My mistake. This is listed as shipped in 7.3 in https://github.com/dotnet/roslyn/blob/master/docs/Language%20Feature%20Status.md under "Custom Fixed".
@gafter As a guess, that doc might be pointing to the wrong issue then. I think "Custom Fixed" might be referring to being able to support fixed statements for custom types by implementing an appropriate GetPinnableReference() method.
The LDM has pushed this out. It requires more design work and is not near the top of our priorities.
@gafter, could you clarify if this requires more work on the proposal and if that is something that I can/should update?
Or is this more design on the language side and is something LDM will eventually get to?
The only design approach that we have given the current CLR specification requires a lot of complex code to be generated to implement this.

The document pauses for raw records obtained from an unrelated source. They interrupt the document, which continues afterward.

DFT-PBE predicts that CCaFKO3 (space group P-6m2, no. 187) has a formation energy of -2.5 eV per atom.
revPBE predicts that a neutral Si vacancy (site 1 of 6) in Ti3TaSi8 (space group Cm) (24-atom cell, from the pure elements) has a formation energy of 0.2 eV.
DFT-r2SCAN gives neutral antisite Ta on the Al sublattice (next to 8 Al and 4 Ta) in AgAl5Ta2 (space group P4/mmm, no. 123) (32-atom cell, from the pure elements) a formation energy of 0.2 eV.
DFT-r2SCAN predicts that neutral antisite Si on the Ru sublattice in FeSi-type ruthenium monosilicide (space group P213, no. 198) (32-atom cell) (remark: doubtful) has a net spin moment of the cell of 0.009 μB.
DFT-PBEsol predicts that the (110) surface of TaVC2 (space group P4/mmm) (10.9 Å film) has a calculated band gap of 0.0 eV.
DFT-PBEsol predicts that the (100) ordered Zr0.5Ti0.5O2 surface (space group Pmn21, no. 31) (7.8 Å film) has an electron affinity of 3.5 eV.
DFT-PBEsol predicts that a neutral Pt vacancy in platinum (Pt) (27-atom cell) has a density of states within about 0.4 eV of the Fermi level of 1.386 states/eV per atom.
DFT-PBEsol gives the (001) CsO2Sb surface (space group C2/c, no. 15) (4.7 Å film) an ionization potential of 4.4 eV.
PBE+D3(BJ) gives the (110) face of gold (Au) (space group Im-3m, no. 229) (6.9 Å film) (remark: doubtful: it includes the strain energy of another functional's geometry) a surface energy of 1.4 J/m². In the lab, Au (fcc, Fm-3m) shows a mean surface energy of 1.4 J/m² (solid surface tension).
rev-vdW-DF2 predicts that a substitutional Si impurity at the Ga site in ordered In0.5Ga0.5Se (space group P4/mmm, no. 123) (25% Si) has a density of states within about 0.4 eV of the Fermi level of 0.358 states/eV per atom.
PET-MAD-S 1.6 (machine-learned potential) gives the (110) CuHf surface (space group Pm-3m, no. 221) (11.3 Å film) a surface energy of 1.9 J/m².
DFT-PBEsol predicts that the (010) surface of ZrTiSi4 (space group Amm2) (5.4 Å film) has a density of states within about 0.2 eV of the Fermi level of 0.795 states/eV per atom.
Simulation summary

compound; symmetry; theory; remark; highest phonon wavenumber at q = 0 (without LO–TO splitting) [1/cm]
Zn2Ti3O8; P4332; r²SCAN; without LO-TO splitting; 738
CsCu3S2; P-3m1; r2SCAN+rVV10; without LO-TO splitting; 435
LaAuO3; P21/m; r²SCAN; without LO-TO splitting; 627
Ag2(NO3)Cl; Pnma; r²SCAN; "has imaginary modes; without LO-TO splitting"; 1411
C12H26Cl2N2O2; P-1; r2SCAN+rVV10; without LO-TO splitting; 3409
KS3; P21/c; r2SCAN+rVV10; without LO-TO splitting; 509
PrZnSbO; P4/nmm; r²SCAN; without LO-TO splitting; 436
BaY2Se4; Pnma; r2SCAN+rVV10; without LO-TO splitting; 230
Cu2WS4; P-42m; r2SCAN+rVV10; without LO-TO splitting; 460
Na2Ti3O7; P21/m; r²SCAN; without LO-TO splitting; 910
Ba3Sb2O; Pbam; r2SCAN+rVV10; without LO-TO splitting; 312
BaRu2Xe5F22; Fmmm; r²SCAN; without LO-TO splitting; 657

Formula	Space group	Case	Functional	Remark	ε$_{s}$	lab value
ordered ZnS$_{0.5}$Se$_{0.5}$	C2	-	DFT (PBEsol)	-	9.7	-
monoclinic aluminum orthoniobate	-	+1% biaxial strain in the (001) plane	DFT (PBEsol)	-	13.8	unstrained AlNbO4 (C2/m): static permittivity = 12 (ceramic, microwave frequency)
ferroelectric orthorhombic hafnium dioxide	-	+3.6% shear strain between [100] and [010]	DFT (PBEsol)	-	22.6	HfO2 (orthorhombic ferroelectric, Pca21): static permittivity = 30 (approximate value, polycrystalline film)
strontium metaniobate (SrNb$_{2}$O$_{6}$)	C2/m	-	DFT (PBEsol)	-	15.3	SrNb2O6 (P21/c): static permittivity = 20.1 (ceramic, at microwave frequency)
K$_{2}$CdGeS$_{4}$	C2	on the lattice of K2CdSnS4	r2SCAN meta-GGA	-	10.5	-
NaCaSeCl	R3m	-	DFT (PBEsol)	-	9.3	-
cesium hexafluoroaurate(V) (CsAuF$_{6}$)	R$\bar{3}$	-2% biaxial strain in the (10-10) plane	DFT (PBEsol)	-	5.0	-
BeZnTe$_{2}$	I$\bar{4}$2d	-	DFT (PBEsol)	-	10.1	-
CsRbNa$_{2}$Se$_{2}$	P4mm	-	r2SCAN+D3(BJ)	-	7.7	-
sodium hydrogen fluoride (NaHF$_{2}$)	Pnnm	-	r2SCAN+D3(BJ)-ATM	-	4.9	-
NaRhS$_{2}$	P$\bar{3}$m1	-1% uniaxial strain along [11-20]	r2SCAN+D3(BJ)-ATM	-	11.8	-
KInO$_{2}$	P6$_{3}$/mmc	+2% biaxial strain in the (11-20) plane, other dimensions held	N12	-	11.5	-
LiZn$_{2}$GaS$_{4}$	I$\bar{4}$2m	at 5 GPa	r2SCAN meta-GGA	-	7.5	-
RaSrSTe	R3m	+1% uniaxial strain along [0001]	r2SCAN meta-GGA	-	12.1	-
baddeleyite-type TaNO	-	-1% biaxial strain in the (001) plane	DFT (PBEsol)	-	25.3	-
Sr$_{5}$AsP$_{7}$	Cm	-	r2SCAN meta-GGA	-	16.8	-
ordered Mg$_{0.8}$Hg$_{0.2}$O	C2/m	-	DFT (PBEsol)	-	17.5	-
Mg2Zn2STe3	Cm	-	DFT (PBEsol)	doubtful	9.8	-
K$_{2}$SnSe$_{3}$	P$\bar{1}$	-1% biaxial strain in the (001) plane	DFT (PBEsol)	-	8.9	-
Al$_{2}$PSbO$_{8}$	Cmmm	-	r2SCAN meta-GGA	-	11.6	-
Mg$_{4}$SbPN$_{6}$	Cm	-	r2SCAN meta-GGA	-	8.9	-
Cu$_{2}$CaCl$_{4}$	P$\bar{4}$2m	-	DFT (PBEsol)	-	6.7	-
palladium(IV) fluoride (PdF$_{4}$)	Fdd2	+0.8% biaxial strain in the (001) plane	DFT (PBEsol)	doubtful	5.9	-
tetragonal scheelite bismuth orthovanadate	I4$_{1}$/a	-1.5% biaxial strain in the (110) plane	r2SCAN meta-GGA	-	58.5	unstrained BiVO4 (monoclinic scheelite): static permittivity = 68 (ceramic, at microwave frequency)
YWN$_{3}$	R3c	-	DFT (PBEsol)	-	74.7	-
Li$_{2}$BaTiO$_{4}$	I$\bar{4}$2m	+1.5% uniaxial strain along [001], other dimensions held	DFT (PBEsol)	-	11.7	-
Sn3Pb5O12	P1	+1% biaxial strain in the (001) plane	DFT (PBEsol)	doubtful	28.3	-
Ti$_{2}$Ir$_{2}$BiSb	P$\bar{4}$m2	-	DFT (PBEsol)	doubtful	27.9	-
InVO4	Cmcm	-1.6% uniaxial strain along [100]	r2SCAN meta-GGA	-	8.8	-
MgZnS2	Pna21	+0.5% biaxial strain in the (001) plane	DFT (PBEsol)	-	7.9	-
Mg4ZnO5	I4/mmm	-	DFT (PBEsol)	-	12.1	-
zincblende beryllium monosulfide	F$\bar{4}$3m	-	DFT-LDA	-	7.2	-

{"compound": "CsUF6", "space_group": "R-3", "method": "r2SCAN+U", "elastic constant (C15) [GPa]": -0.4}
{"compound": "Sr2CoPdO5", "space_group": "Cmc21", "method": "r2SCAN+U", "bulk over shear modulus": 1.67, "longitudinal sound speed [km/s]": 4.88, "transverse sound speed [km/s]": 2.81, "mean sound speed [km/s]": 3.12, "Debye temperature [K]": 396, "minimum lattice thermal conductivity [W/(m K)]": 1.1}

Computed values

* OsBa₂HO₆ (Cm, monoclinic), Rb_{Ba} center, 1-in-10 replacement: r2SCAN (remark: not the ground state) unit-cell edge length a 8.003 angstrom, unit-cell parameter b 9.054 angstrom, unit-cell parameter c 5.498 angstrom, ⟨d_NN⟩ (dopant site, 10-fold coordination) 2.966 angstrom, ΔV_atom/V_atom 0.725 %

First-principles data

crystal, symmetry, case, method, result, experiment
MnP-type PtGe, Pnma, -, TPSS, electronic DOS in a window of about ±0.2 eV centered on the Fermi energy 0.241 states/eV per atom, -
Ti3Nb2Cu5, P3m1, -, PET-OMat-S (machine-learned potential), cell volume per atom 15.0 Å^3/atom, -
CoPt, Pm-3m, -, DFT-r2SCAN, magnetic moment 1.22 Bohr magnetons per atom, CoPt (P4/mmm): saturation moment per atom 1.2 μB (magnetization)
SnGe7S2Se6, Pm, +0.8% biaxial strain in the (001) plane, rev-vdW-DF2, cell volume per atom 23.7 Å^3/atom, -
Al2InGaO6, R3, -, HSE06@PBE, calculated E_g 5.01 eV, -
ordered NaTa0.5Nb0.5O3, P4/mmm, -, HSE06@PBE, calculated E_g 3.53 eV, -
orthorhombic perovskite RbNbO3, -, uniaxial strain ε = +2.4% along [001], DFT-PBEsol, calculated direct band gap 3.201 eV, -
PtNiSi, F-43m, -, DFT-r2SCAN, electronic DOS in a window of about ±0.2 eV centered on the Fermi energy 0.565 states/eV per atom; mean carrier speed at the Fermi energy 7.212 10⁵ m/s, -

Getting CLR support would permit a simpler implementation, but we do not want to risk our other language-support requests in this timeframe.
Thanks @gafter, so something like https://github.com/dotnet/coreclr/issues/23408 would help unblock this, if my understanding is correct?

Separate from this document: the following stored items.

DFT results

| Crystal | Space group | Case | Functional | Remark | Result | measured |
|---|---|---|---|---|---|---|
| cubic ordered Si₀.₅Sn₀.₅ | #216 | - | GFN1-xTB (tight binding) | - | atomic volume 27.4 Å³/atom | - |
| monoclinic ordered Ga₀.₇₅In₀.₂₅Bi | #8 | - | r²SCAN+D3(BJ) | doubtful: it includes the strain energy of another functional's geometry | formation energy 0.03 eV atom⁻¹ | - |
| Sb₂SeTe₂ | - | 2D sheet, in-plane strain: +1.2%, biaxial | PET-OMat-S (machine-learned potential) | - | lowest zone-center optical phonon frequency (negative if imaginary) 46.54 cm-1 | - |
| orthorhombic ScCrSi | #38 | - | GGA-PBE | - | atomic volume 16.3 Å³/atom | - |
| CoNiAl2 | Cmmm | -0.5% biaxial strain in the (001) plane | PET-OMat-S (machine-learned potential) | - | energy relative to the unstrained structure 0.292 meV atom⁻¹; average in-plane stress (tensile positive) -0.775 GPa | - |
| α-argentic fluoride | - | - | r²SCAN+D3(BJ) | - | lattice parameter along the a axis 5.206 Å; lattice parameter b 5.645 Å; density ρ 5.926 g/cm^3; ⟨dNN⟩ 2.085 Å; minimum first-shell distance around Ag 2.085 Å; d_max from Ag to its first coordination shell 2.092 Å | a = 5.568, b = 5.831, c = 5.101 Å (orthorhombic Pbca, single crystal, single-crystal X-ray diffraction, on the paper's own axes), density 5.942 g/cm³ (293 K) |
| Hf2TiCN2 | P-3m1 | - | SevenNet-0 (machine-learned potential) | - | B0 306 GPa | - |
| tetragonal Al₂Rh | #123 | - | GGA-PBE | - | formation energy -0.69 eV atom⁻¹ | - |
| ZrPtS4 | P2/m | - | PET-MAD-S 1.6+D3(BJ) (machine-learned potential) | - | lowest zone-center optical phonon frequency (negative if imaginary) -32.98 cm-1 | - |
| tetragonal NaAlSi | #129 | +0.5% equibiaxial strain in (110) | PET-OMat-S (machine-learned potential) | - | atomic volume 21.1 Å³/atom | unstrained NaAlSi (P4/nmm): volume 21.03 Å³/atom (diffraction) |
| trigonal MnAs₂O₆ | #162 | - | GGA-PBE | - | B0 135 GPa | - |
| monoclinic BaAu₂PbO₄ | #12 | -1.5% equibiaxial strain in (001) | MACE-MPA-0 (machine-learned potential) | - | atomic volume 19.8 Å³/atom | - |
| rhombohedral InVC₂ | #160 | - | GGA-PBE | - | formation energy 0.61 eV atom⁻¹ | - |
| tetragonal KFe₂As₂ | #139 | - | DFT-LDA | - | density of states N(E) averaged over approximately EF ± 0.2 eV 0.891 states/eV per atom; spin polarization near the Fermi level -64.15 %; largest atomic spin magnetic moment 1.051 μ_B | - |
| trigonal AlScO₃ | #156 | - | DFT-LDA | doubtful: it includes the strain energy of another functional's geometry | formation energy -3.46 eV atom⁻¹ | - |
| Rb4WS4 | P-43m | - | GGA-PBEsol | - | density of states N(E) averaged over approximately EF ± 0.2 eV 1.077 states/eV per atom | - |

DFT results

Y₂PSb (space group P4/mmm)
functional: DFT-PBEsol
density of states N(E) averaged over approximately EF ± 0.2 eV: 0.112 states/eV per atom

TaNbN₂ (space group Pmma)
functional: DFT-r2SCAN
density of states N(E) averaged over approximately EF ± 0.2 eV: 0.168 states/eV per atom

V₃PdN (space group Pm-3m)
functional: DFT-HSE06
density of states N(E) averaged over approximately EF ± 0.2 eV: 0.632 states/eV per atom
isotropic shear modulus μ (Hill approximation): 44.32 GPa
modulus of elasticity (Hill average): 125.8 GPa
C11: 287.1 GPa
C12: 246.1 GPa
C44: 73.86 GPa

HfVNi₂Ge₄ (space group P4mm)
functional: DFT-HSE06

The only design approach that we have given the current CLR specification requires a lot of complex code to be generated to implement this.
Think I may have communicated this incorrectly. The code is complicated, possibly we could simplify, but really the issue is lifetime rules for ref struct. This feature requires us to change the rules a bit. Rather than doing it for this one specific feature we should include all of the other features which could benefit from updating ref struct lifetime rules. Basically I think we need to get to the bottom of that design first before we could tackle this specific instance of the problem.

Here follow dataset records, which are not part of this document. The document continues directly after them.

Calculated properties

## PtBi2/AlN(000-1) contact
DFT (r2SCAN) results
interface energy: 2.28 J/m²

## HfGe on ZnTe(001)
DFT (r2SCAN) results
interface energy: 0.68 J/m²

## Sc5Si3/Si(111) contact, with Au segregation
DFT (r2SCAN) results
interface energy: 0.51 J/m²

## VRh/4H-SiC(000-1) contact
DFT (r2SCAN) results
interface energy: 0.75 J/m²

## InBi on Si(111)
DFT (r2SCAN) results
interface energy: 0.55 J/m²

## IrSi/Si(111) contact, with Sb segregation
DFT (r2SCAN) results
interface energy: 0.96 J/m²

## Hf3Ge2/ZnTe(110) contact
DFT (r2SCAN) results
interface energy: 0.92 J/m²

## WB/O-terminated diamond(001) contact
DFT (r2SCAN) results
interface energy: -1.20 J/m²

## ZrCr2/InGaAs2(001) contact
DFT (r2SCAN) results
interface energy: -0.10 J/m²

## Co2P/ZnO(000-1) contact
DFT (r2SCAN) results
interface energy: 1.54 J/m²

## V3Ir/SiGe(110) contact
DFT (r2SCAN) results
interface energy: 0.94 J/m²

## Tl/ZnO(10-10) contact
DFT (r2SCAN) results
interface energy: 0.94 J/m²

## Pd2As/InAs(001) contact
DFT (r2SCAN) results
interface energy: 0.62 J/m²

## VPt2/InAlAs2(001) contact
DFT (r2SCAN) results
interface energy: 0.64 J/m²

## ErSi/GaN(10-10) contact
DFT (r2SCAN) results
interface energy: 1.03 J/m²

## V2H/6H-SiC(0001) contact
DFT (r2SCAN) results
interface energy: 1.37 J/m²

## Os on CdS(10-10)
DFT (r2SCAN) results
interface energy: 1.95 J/m²

## Hf/BeTe(001) contact
DFT (r2SCAN) results
interface energy: 0.30 J/m²

## Ni2Si/Si(111) contact, with Ba segregation
DFT (r2SCAN) results
interface energy: 0.76 J/m²

## Rh2P/SiGe(110) contact
DFT (r2SCAN) results
interface energy: 0.35 J/m²

## NbNi3/ZnO(10-10) contact
DFT (r2SCAN) results
interface energy: 0.97 J/m²

## RhBi/AlGaN2(000-1) contact
DFT (r2SCAN) results
interface energy: 2.29 J/m²

## VPt3/3C-SiC(001) contact
DFT (r2SCAN) results
interface energy: 0.86 J/m²

## TiN/CdSe(000-1) contact
DFT (r2SCAN) results
interface energy: 1.40 J/m²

Calculated properties

Mg2SeTe [Cm], Cm site ordering
functional: r²SCAN
E_form: -1.24 eV/atom

LuNbO4 (lutetium niobate) [I4_1/amd]
functional: r²SCAN
E_form: -3.35 eV/atom

intermetallic TiRhAgSn [F-43m]
functional: PET-MAD-S 1.6 (machine-learned potential)
E_form: -0.33 eV/atom

NiAlGe (nickel aluminum germanide) [F-43m]
functional: MACE-MPA-0 (machine-learned potential)
E_form: -0.42 eV/atom

intermetallic Y5TiZn6 [Immm]
functional: PET-MAD-S 1.6 (machine-learned potential)
E_form: -0.32 eV/atom

double perovskite strontium copper tungstate
functional: DFT-LDA
remark: doubtful: it includes the strain energy of another functional's geometry
E_form: -2.62 eV/atom

TiNbCo2Si4 (titanium niobium cobalt silicide) [P-4m2]
functional: SCAN+rVV10
remark: doubtful: it includes the strain energy of another functional's geometry
E_form: -0.34 eV/atom

intermetallic Ru2Co3Pd2 [C2/m]
functional: MACE-MPA-0 (machine-learned potential)
E_form: 0.17 eV/atom

intermetallic Au4Al5 [P-1]
functional: HSE
E_form: -0.27 eV/atom

Ag2BiGaSe4 (silver bismuth gallium selenide) [P1], P1 site ordering
functional: WC
remark: doubtful: it includes the strain energy of another functional's geometry
E_form: -0.28 eV/atom

MnCoZrSi2 (manganese cobalt zirconium silicide) [I-4m2]
functional: SOGGA
E_form: -0.77 eV/atom

WPt4S7Se3 [P3m1]
functional: DFT-LDA
remark: doubtful: it includes the strain energy of another functional's geometry
E_form: -0.46 eV/atom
{"compound": "CsPN2", "space_group": "C2/c", "method": "the Bethe-Salpeter equation for an X-ray absorption spectrum (on r²SCAN's bands)", "cross-section at the first peak of the N K edge by the Bethe-Salpeter equation [Mb]": 3.36}
{"compound": "wurtzite-derived Zn2PN3", "method": "the Bethe-Salpeter equation for an X-ray absorption spectrum (on r²SCAN's bands)", "remark": "at one of N's 2 sites", "cross-section at the first peak of the N K edge by the Bethe-Salpeter equation [Mb]": 3.13}
{"compound": "Mg2InSbN4", "space_group": "Pmn2_1, No. 31", "method": "the Bethe-Salpeter equation for an X-ray absorption spectrum (on r²SCAN's bands)", "remark": "at one of N's 3 sites", "cross-section at the first peak of the N K edge by the Bethe-Salpeter equation [Mb]": 2.09}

This is a pretty important feature for us at Unity -- as we're trying to move more and more code into C#, being able to do high performance packed data types is important. Note that for our use case, what we need is fixed-size buffers of (unmanaged) structs. We don't need them to be usable in a safe context.
In other words, we would like the restriction on the types of fixed buffers that can be created to be relaxed from the limited set of types to be those types + any type that meets the unmanaged constraint. Would that restriction make this more acceptable and easier to implement in the shorter term?
struct MyElement {
public float3 pt1;
public float3 pt2;
}
unsafe struct MyStruct {
public fixed MyElement elements[16];
}
Been meaning to comment on this issue for a while, and was suddenly reminded of its existence after seeing talk of fixed buffers elsewhere.
This would also greatly help writing bindings.
This is one of my biggest use cases too. Which brings me to the question I wanted to ask: Would it be possible to also apply this to pointers?
For example: fixed StructFromLibrary* arrayOfPointers[8];
I suppose one could just do fixed IntPtr arrayOfPointers[8]; but that requires a bit more ceremony to actually use.
@vvuk I second this example. Have wanted this for years. This and the new function pointers would be epic additions to C#.
@gafter Many people need this feature, I think it should have a high priority.